Prosecutors allege that Conteh embezzled $2,000 from the “Supporters of Paula Johnson-Branch Committee” and filed a false campaign report with the Board of Elections in Annapolis. If convicted, Conteh could face maximum penalties of up to $25,000 in fines and up to 15 years in prison.
Conteh, a city employee for five years earning between $57,000 and $80,000, could not be reached for comment yesterday.
Branch said yesterday she felt betrayed by Conteh. She described him as an up-and-coming player in the Eastside Democratic Organization with an ambition for elected office. The Eastside organization is a political group headed by state Sen. Nathaniel J. McFadden, the Senate’s majority leader. Branch said McFadden had taken Conteh “under his wing.”
“This is a young man whom we embraced,” said Branch, who represents East Baltimore’s 13th District.
McFadden could not be reached for comment.
The state prosecutor’s office began investigating Conteh after a person whose identity was not revealed complained this year about Branch’s campaign finance reports.

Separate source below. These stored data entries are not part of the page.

Simulation summary

formula; symmetry; case; method; cleavage energy E_cl [J/m2]
monoclinic CaCdI4; P2/m, monoclinic; sheet, 3 layers; PET-MAD-S 1.6+D3(BJ) (machine-learned potential); 0.20
monoclinic W2MoS3Se3; Cm, monoclinic; sheet, 1 layer; MACE-MPA-0+D3(BJ) (machine-learned potential); 0.51
orthorhombic Sb2Se3; Pnma, orthorhombic; sheet, 1 layer; PBE+D3(BJ); 0.55
monoclinic Hf2S2SeTe; Pm, monoclinic; sheet, 1 layer; r²SCAN+D3(BJ); 0.32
First-principles data

crystal & case & functional & remark & result \\
\hline
F-terminated Si(100)-(2×1), one F per dimer atom & etch step (*Ge)SiF3 + *Ge-F → *Ge + *Ge + SiF4(g) (SiF4 leaving, with a neighbour's F; once the site has reacted with 2 F2; Ge in place of three of the site's Si neighbours), in-plane supercell area: 1.18 nm2 & transition-state theory on r2SCAN+rVV10 & this method missed its lab check on barriers & log10 of the rate constant of the barrier-crossing step at 25 °C, with k in s⁻¹ 3.1; log10 of the rate constant of the barrier-crossing step at 250 °C, with k in s⁻¹ 7.4; log10 of the rate constant of the barrier-crossing step at 600 °C, with k in s⁻¹ 9.6 \\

Branch’s campaign reports have been a contentious issue since just before the 2004 general election. Her Green Party challenger, Glenn L. Ross, had tried to get state election officials to remove her from the Nov. 2, 2004, ballot because she had not filed a finance report since August 2003 and owed $1,250 in late fees.
The board decided in October that Branch could remain on the ballot.
Maryland election law prohibits a person from running for or assuming public office if he or she has “failed to file a campaign finance report that is due from, or on behalf of, that individual.” State elections officials say candidates rarely can be held responsible for the reporting lapses of their campaign committees. They contend that the only people who are liable for delinquent filings are a campaign committee’s chairman or treasurer. Candidates cannot serve as their own treasurers.
Ross filed a lawsuit against the state board in November to void Branch’s election. Although Ross ultimately lost the case, the state Court of Appeals ruled in June that his case had merit but that it had to reject the lawsuit because of technicalities.
Branch has blamed Conteh and computer glitches for the reporting problems. Yesterday she said she had repeatedly tried to find Conteh to ask him why he had not followed the law.
“When I caught up with him he said he was going to take care of it,” said Branch, who testified before the grand jury in August. “I couldn’t understand how an individual could … expose me like that. That’s my whole political future at stake. Now I know why he wasn’t filing it.”
Joan L. Floyd, a Green Party candidate for council president last year who was active in supporting the attempt to remove Branch, said the councilwoman bears ultimate responsibility for her committee.
“She needs to answer how in the world that it can be that you can claim to have raised nothing and spent nothing,” Floyd said.